Dear fellow countrymen,

The working group of the Year of Estonian Book requested me to open the year of the book, and I am very glad to do this. I do this in front of all of you, hoping that the message of the Year of the Estonian Book will reach every Estonian family, every heart.

What is then the message of the year of the book?

I am not going to say it to you in advance. You are going to say it yourself - in a year's time, when the year of the book is over. If a year of the book can ever be over. Today, at this opening moment, in front of the television camera, I would only like to tell you that we are all children of the Estonian book. The Estonian book was born in 1525. Had it not been born, and had it not gained strength by hard work throughout the centuries, we would have been Germans today, or Swedes or Russians, and the world would have been poorer, lacking us. Thus, the year of the book is above all our common birthday. The books is our mother and our father - and this also concerns those few who feel estranged from books or have never even held a book in their hands. A friend of mine once wrote: ''an open book is like a wise father's words to his sons, but also to brothers. An open book is like the protecting knees of a mother, between which a small human being can feel just as strong, courageous and happy as the mother holding him. This is an overwhelming and warm feeling of confidence.''

Why are books so powerful and so dear to us? I suppose it is so as books always have two authors: the writer of whom the book is born, and the reader, who is, via the book, giving birth to his own world, his own landscapes, his own characters, to whom he extends his love or whom he rejects. Thus, a book will only be complete within the reader, as it is also the fruit of his imagination. This mysterious ability to imagine, to be curious, to pose questions to the book and hear the answers, or to put it briefly - to have a dialogue with the book - is not born out of nothing. It must be taught and learned. I will use the opening of the year of the book to ask the parents of our children: find ten minutes every night to read to your child from the favourite book of your childhood, read in your own voice something you used to like in the past. Do not listen to the false prophets who think that the fairy tales of your childhood are no longer in fashion. The distinction between good and evil is not a matter of fashion. I would certainly be happy and grateful to you all, if the year of the book could aggravate the need for books and reading above all in our children, who are will have to celebrate the 500 years of Estonian book in the future.

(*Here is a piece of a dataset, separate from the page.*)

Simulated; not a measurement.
{"formula": "CsCuBeS2", "space_group": "Cmme", "property": "band gap", "method": {"name": "HSE06, without phonons or spin–orbit coupling, but for the values that name the coupling", "program": "dft", "known_error": "In our tests on 80 compounds of Cu or Ag, HSE06 missed the measured gap by 0.35 eV on average, and was usually too narrow."}, "notes": ["Coordinates of k are in the reciprocal axes of the conventional cell."], "structure": {"cell": {"a": 5.564, "b": 13.441, "c": 6.01}, "sites": [["Cs", "4g", 0, 0.25, 0.2377], ["Cu", "4c", 0, 0, 0], ["Be", "4b", 0.25, 0, 0.5], ["S", "8m", 0, 0.0854, 0.6948]], "relaxed_in": "r²SCAN", "starting_structure": "a calculated one, made by putting other elements into a structure from the Materials Project or the Crystallography Open Database and relaxing it with the learned potential PET-OMat"}, "values": {"band_gap_eV": 2.86, "gap_type": "indirect, but nearly direct", "valence_top_at": "Γ", "conduction_bottom_at": "zone-boundary point k = (0, 1, 0)", "least_direct_gap_eV": 2.88, "least_direct_gap_at": "zone-boundary point k = (0, 1, 0)", "band_gap_with_spin_orbit_eV": 2.85}, "ground_state": {"method": "r²SCAN", "program": "dft", "energy_above_hull_meV_per_atom": 17, "band_gap_eV": 1.99, "magnetic_order": "none"}, "notes_on_the_results": {"notes": ["The gap with spin–orbit coupling is HSE06's, less the 0.01 eV that the coupling takes from the gap in r²SCAN on this structure."]}, "run_times": {"this_property": ["HSE06 single point with band energies (10 atoms, 48 k-points, bands at 1 k-point): 9 s on 16 vCPUs (AMD EPYC).", "r²SCAN+SOC single point with band energies (10 atoms, 48 k-points, with a search for the band edges over many further k-points): 10 s on 16 vCPUs (AMD EPYC).", "Together these used 5.1 vCPU-minutes.", "Of these, the runs added for a study of the band edges with spin–orbit coupling (methods run: r²SCAN+SOC) used 2.7 vCPU-minutes.", "A calculation may also rest on runs that weren't added for it."]}}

And I think I need not say that despite all the festive speeches, this year of the book finds us in a situation where we have to protect our books from and against the attractions of consumer society. And we will succeed. We have defended the Estonian book from the imperial and Soviet russification attempts. We have understood that a small nation can only be great and free through its creativity. Between the two World Wars, we had the greatest number of translations published in Europe. During the years of occupation, 30 million books were destroyed in Estonia, but even then, especially then, the Estonian book was a living link between individuals and different eras. Our books today are a sanctuary for those who have lived, or suffered, or died so that their names must live in history.

The coming of the year of the book has been like the coming of spring. At first, there are some signs only, then starlings and larks appear in the countryside, seabirds can be seen at sea, and then the swallow arrives. The spring does not care about the calendar or confused time zones, it will just begin at some hour, and make us say and decide: the spring has begun.

And I hereby declare: the Year of the Estonian Book has now begun. This concerns all of us together and everyone individually. The sole meaning of the Estonian Book is the greater good of the Estonian people and the Estonian state. So I wish that everybody would assume some task, even if it were a small one, it should be one that is within your powers. Awake in your child the need to read books, and keep this flame burning bright also in yourself. Every man is a book, but some books can also be nations! Let us be a nation of open books!